After learning Clojure, I would rather write in it, even after having invested a store/forward configuration/meter reads system in Python. But, there is that trying to standardize thing I mentioned previously. So, I am going to take the advice I saw on one of the bulletin boards to someone just starting out. Write something and show it.
What I write will be tools on which someone coming into my job won’t have to maintain or reproduce, at least at the start. The rest of it, including a MySQL database crawler to keep the number of daily reads manageable at 14M rows of data, will be done in Perl. All of the people who said Clojure would affect my thinking even if I only learned it and never used it much were not kidding. My problem with Clojure is having to use something else. I guess that is a good thing for Clojure.
This post isn’t about language bashing. If you inherit a large body of code, say for a tax billing system, you realize you won’t be re-writing any of that code anytime soon, especially if you don’t know RECAP from January 1 Owners or Excise Service Warrants from Urgent Parking Notices.
Because it was here to stay, at least for a while, I learned to like Informix 4GL. I have pushed the language to its limits, including blowing the stack, evidenced by cursors never reaching the end of their working sets. I prefer other languages, like Clojure, Perl, and Python, but we’re making a cost-saving decision now to go back to well-worn and tested 4GL programs for generating water liens (for unpaid water bills) rather than re-writing everything in a language we deem “better”.

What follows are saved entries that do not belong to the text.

Simulation summary

Crystal, Symmetry, Case, Method, Remark, Result
CuNa4KO2Se, "P4/mmm, No. 123", -, MACE-MPA-0 (machine-learned potential), without LO-TO splitting, highest-frequency Γ mode without LO–TO splitting 626 1/cm
IrLi2Sb, "F-43m, No. 216", -, SevenNet-0 (machine-learned potential), -, VRH shear modulus G 20.87 GPa; E_Hill 58.43 GPa; single-crystal elastic constant C11 106.2 GPa; single-crystal elastic constant C12 93.17 GPa; single-crystal elastic constant C44 43.06 GPa; Voigt-Reuss-Hill Poisson ratio ν_VRH 0.400
GaAl2Cr6C3, "C2/m, No. 12", -, rev-vdW-DF2, doubtful: it includes the strain energy of another functional's geometry, formation energy from the elements -0.1 eV/atom
iron palladium, "I4_1/amd, No. 141", "ε_biax = +1% in the (001) plane, all other strains zero", PET-OMat-S (machine-learned potential), without LO-TO splitting, highest-frequency Γ mode without LO–TO splitting 210 1/cm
Simulation summary

Ti3Cr3Al2C4 in P3m1, Nb substituting for Ti (site 3 of 3), x_Nb = 16.7% by DFT (r2SCAN) => mean density of states in a window of roughly ±0.4 eV centred on EF 0.412 states/eV per atom, spin polarization around the Fermi energy 28.69 %, total magnetization of the cell 10.88 μB, highest spin moment of any atom 2.251 μB
(0 0 1) Nb3N5 surface in Cmcm, 10.3 Å thick film by DFT (LDA) (remark: doubtful: it includes the strain energy of another functional's geometry) => E_surf 1.88 J m⁻²
(1 0 0) GaB2N3 surface in Imm2, 8.2 Å thick film by DFT (PBEsol) => electron affinity χ 3.71 eV
Zn2SSe in P63mc, (10-10) surface, 10.3 Å film by PBEsol+D3(BJ) (remark: doubtful: it includes the strain energy of another functional's geometry) => E_surf 0.73 J m⁻²
(1 1 0) Ti surface in Fm-3m, 14.3 Å thick film by DFT (r2SCAN) => E_surf 2.01 J m⁻²; vs measured: Ti (phase not stated): mean surface energy = 1.69 J/m² (at the melting point)
(11-20) HfMoN2 surface in P-6m2, 8.9 Å thick film by DFT (PBE) (remark: doubtful: it includes the strain energy of another functional's geometry) => E_surf 1.36 J m⁻²
Hg2ZnSeTe2 in I-4m2 by Stillinger-Weber (force field) => atomic volume 30.0 Å3/atom
(1 1 0) AuIn2 surface in Fm-3m, 4.7 Å thick film by DFT (PBE) => calculated band gap 0.00 eV; vs measured: bulk AuIn2 (Fm-3m): band gap = 0 eV (a metal, no gap)
Sc2Hf2CuAg3 in I4mm by DFT (PBEsol) => mean density of states in a window of roughly ±0.4 eV centred on EF 1.047 states/eV per atom, mixing energy relative to ScHfCu2 and ScHfAg2 in the P4/mmm structure 14.65 meV/atom
NaBiF4 in R-3m, Zn substituting for Bi, 1 in every 4 substituted by DFT (r2SCAN) => substitutional energy 2.14 eV
B2NP in R3m, (11-20) surface, 7.3 Å film by hybrid DFT (HSE06) => calculated band gap 1.08 eV
3R graphite (C), neutral vacancy, -0.75% biaxial (0001) strain, 32-atom supercell, elemental reference states by vdW-DF-cx (remark: doubtful: it includes the strain energy of another functional's geometry) => defect formation energy 7.85 eV; vs measured: C (graphite, P63/mmc): vacancy formation energy = 7 eV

Instead, this is post is about the musings of Scala and Python, and how one achieves as close to pure functional programming with these languages. I have written a major project in Python, and know a reasonable amount about the language. I’ve had only a slight peak at the Scala for the Impatient (a very good read by the way), and am by no means an expert, let alone even knowledgeable. With Haskell and Clojure, your variables are always immutable. In Clojure you could defeat immutability by using and modifying a ref.
Can you achieve enough immutability with tuples in Python for it to be considered functional, and whether or not you can achieve immutability enforcing the use of
in Scala programs? Over the years, I have worked for well-run development groups, and despite good management and team interaction, not everything could be enforced, especially with coding style, and definitely when defining objects when C++ first began to be a viable programming language.
I will continue to dabble in Clojure, write major new programs in Perl, and maintain the old 4GL software, and somewhere keep thinking about immutability.